The Thatched roofs of Hidano-Sato

France has a variety of different building codes, classifications and official architects whose job is to (complicate your existence) assure a certain harmony or style in a given area.  The area where we live is under the direction of the Architecte des Bâtiments de France (ABF).  This has it’s positive points–no one can move in and build some modern concrete monstrosity next to us or paint their house bright orange–but it also means that we need the ABF’s authorization to do anything that will modify in any way the outside of our house.  This hasn’t been an issue for us yet thankfully and I hope it won’t be one when it comes time to replace our roof one day.

Hidano-Sato Thatched House

Thatched roofs are rare here.  At one time considered the poor man’s roof, they are now practically a luxury.  Shingled slate roofs are the norm in this part of Brittany.  That said, there are a couple of beautiful thatched stone houses just minutes from our home and it was these houses that led me to today’s postcard.

Hida Folk Village is an open-air museum in Takayama.  (The official website–Hida Folk Village (Hida no Sato)–is only in Japanese but it does contain additional pictures worth checking out.)  The village showcases over 30 traditional farmhouses and other buildings like the one above.  Called gassho-zukhuri houses due to their steep-thatched roofs which ressemble praying hands, the farmhouses were moved from the Shirakawa-go region to the village for preservation purposes.  Today, visitors can explore the houses which range from 100-500 years old.  Some of the building are even furnished with artifacts (clothes, utensils, umbrellas, etc) which help bring to life their ancient occupants and purpose.  I’ve always enjoyed sites that help bring history alive.  Artisans also work at various sites in the village keeping traditional crafts alive.  Some even offer workshops where you can try your hand at them too!  While aimed at a general audience, I can see Laura and Elise enjoying themselves here as much as my husband and I.

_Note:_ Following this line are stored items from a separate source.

Task: estimate the ML-r²SCAN on a learned potential's paths result for gold diffusing interstitially in ZrNbAu [P4/nmm] (path: the easiest).
Answer: activation energy for migration 0.40 eV

Task: estimate the ML-r²SCAN with HSE06's shift result for amorphous Nb₀.₄₉La₀.₄₂Zr₀.₀₉O₂.₀₄ (remark: a learned potential made the glass; this method failed a lab check).
Answer: estimated Tauc gap 4.58 eV

Task: estimate the ML-r²SCAN+rVV10 result for Cr(110)/Cu₂O(111) (cuprite type) (remark: this method failed a lab check).
Answer: separation work 3.19 J m-2

Task: estimate the ML-r²SCAN result for the (110) surface of TiZrN2 [P4/mmm].
Answer: workfunction 2.32 eV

Formula  Space group  System  Method  Surface energy per unit area [J m⁻²]
Ti4SnC2Sb(0001) slab  P-6m2  -  ML-r2SCAN  1.25
Li2Ni2O3(101) slab  C2/m  -  ML-r2SCAN  0.82
ScAl2RuB2(221) slab  Cmmm  -  ML-r2SCAN  1.87
Cr2GeVS6  R3  (11-23) surface  ML-r2SCAN  0.65
La4Ni3Si(113) slab  Pmm2  -  ML-r2SCAN  0.87
Sc4Ga2SiGe  Fm-3m  (111) surface  ML-r2SCAN  1.09
ordered GeTe0.5S0.5(011) slab  Pm  -  ML-r2SCAN+rVV10  0.32
RhAu2NbTe4  P-42m  (212) surface  ML-r2SCAN+rVV10  0.62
| Compound | Space group | System | Method | Remark | Result |
|---|---|---|---|---|---|
| triclinic Ni<sub>7</sub>MoO<sub>16</sub> (nickel molybdenum oxide) | P-1 | - | ML-r²SCAN+U | - | electron effective mass m* 3.4 m_e |
| Cu2MgSnTe4 | I-42m | - | ML-HSE06 with spin-orbit coupling where it matters, averaged at 300 K, over all directions | - | average hole effective mass (HSE06) 0.49 m_e |
| CsLiHfSe3 | P21/m | - | ML-r²SCAN+rVV10 | - | formation energy from the elements -1.58 eV atom⁻¹ |
| Cr3Si on Ge(111) | - | - | ML-r2SCAN | - | interfacial energy per unit area (γ<sub>int</sub>) 1.87 J/m² |
| monoclinic CsLiTlCl<sub>3</sub> (cesium lithium thallium chloride) | P2<sub>1</sub>/m | - | ML-r²SCAN+rVV10 | - | hole eff. mass 4.0 m_e |
| Ba2BiVO6 | Cmc21 | V and Bi on each other's sites, charge: 0 | ML-r2SCAN | - | formation energy of a close antisite pair 2.50 eV |
| monoclinic Ga<sub>4</sub>H<sub>6</sub>PdO<sub>11</sub> | P2/c | - | ML-r2SCAN | - | bulk modulus K 127 GPa |
| orthorhombic Al<sub>2</sub>Ge<sub>5</sub>O<sub>13</sub> | Iba2 | - | ML-r2SCAN | - | bulk modulus K 234 GPa |
| trigonal PrAl6Zn6 | P3m1 | - | ML-r2SCAN | - | free-carrier plasma frequency 4.94 eV |
| RuCuPdNi | P4mm | - | ML-r2SCAN | - | free-carrier plasma frequency 5.31 eV |
| hexagonal YIrF<sub>6</sub> (yttrium iridium fluoride) | P6<sub>3</sub>mc | - | ML-r2SCAN | - | electron effective mass m* 3.5 m_e |
| Ge<sub>0.3125</sub>Si<sub>0.6875</sub>/ZnTe<sub>0.5625</sub>S<sub>0.4375</sub> interface, strained to GaAs (110) | - | - | ML-HSE06 + SOC | this method failed a lab check | conduction band step from Si<sub>0.6875</sub>Ge<sub>0.3125</sub> to ZnS<sub>0.4375</sub>Te<sub>0.5625</sub> 0.54 eV |
| CrMoO2(O2) | Cm | Nb on Mo's site | an ML model of the study of a defect (r²SCAN, against HSE06's band edges, with one trapped carrier's self-interaction removed) | further charges may be stable | ΔE<sub>f</sub> of the defect at midgap under optimal growth conditions for its formation 1.15 eV |
| triclinic Ag<sub>2</sub>Al<sub>3</sub> intermetallic | P-1 | (111) surface | ML-r²SCAN+rVV10 | - | specific surface energy 1.02 J/m² |
| monoclinic K<sub>2</sub>SrMgBr<sub>6</sub> (potassium strontium magnesium bromide) | P2<sub>1</sub>/c | - | ML-r²SCAN+rVV10 | - | formation energy from the elements -2.03 eV atom⁻¹ |
| InZn gate electrode on Al<sub>2</sub>O<sub>3</sub> | - | - | ML-r2SCAN | a learned potential made the glass; this method failed a lab check | gate electrode EWF 3.86 eV |
| Cs4KRb7Li4H16 | R-3 | - | ML-HSE06 | - | predicted electronic band gap 3.72 eV |
| BaMg<sub>2</sub>Bi<sub>2</sub>(0001) on top of Na<sub>2</sub>O(111) | - | - | ML-r²SCAN+rVV10 with HSE06 band edges | - | valence band step from Na<sub>2</sub>O to BaMg<sub>2</sub>Bi<sub>2</sub> 2.72 eV |
| Mg2Pd4AuTe | R-3m | - | ML-r2SCAN | - | free-carrier plasma frequency 4.55 eV |
| Zn(0001) on C-ended W2C(110) (ζ-Fe2N structure) | - | - | ML-r²SCAN+rVV10 | this method failed a lab check | W<sub>sep</sub> 1.76 J/m² |
| triclinic CaPdInAl intermetallic | P-1 | - | ML-r2SCAN | - | free-carrier plasma frequency 4.32 eV |
| amorphous Si2Ta2O9 on monolayer WSe2 | - | - | ML-r²SCAN with hybrid band edges | a learned potential made the glass; this method failed a lab check | conduction band offset (barrier for electrons) 0.55 eV |
| LaLu<sub>0.75</sub>Sc<sub>0.25</sub>O<sub>3</sub>/PbZrO<sub>3</sub> interface, strained to KTaO<sub>3</sub> (001) | - | - | an ML model of a dielectric-dependent hybrid + SOC | this method failed a lab check | valence band step from PbZrO<sub>3</sub> to LaSc<sub>0.25</sub>Lu<sub>0.75</sub>O<sub>3</sub> -0.27 eV |
| rhombohedral LaMg<sub>3</sub>Bi<sub>3</sub> intermetallic | R-3 | Te on the Bi site (Te<sub>Bi</sub>) | ML-r²SCAN+rVV10 with HSE06 band edges | further charges may be stable | charge-state transition level (+1/0) referenced to the VBM 0.98 eV |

Two other living history sites worth recommending for those of you who can’t get to Japan yet:

–Old Sturbridge Village in the United States which brings to life the New England of 1790-1840–working farm, costumed interpreters, workshops, etc.  Another one of my dream destinations!

and

–Guédelon Castle here in France where a team of over people are building a 13th century fortress using the means, materials and skills of the period!  The project is scheduled to last 25 years and is absolutely fascinating.  The opening video on their website gives you an idea of the immense scope of the project.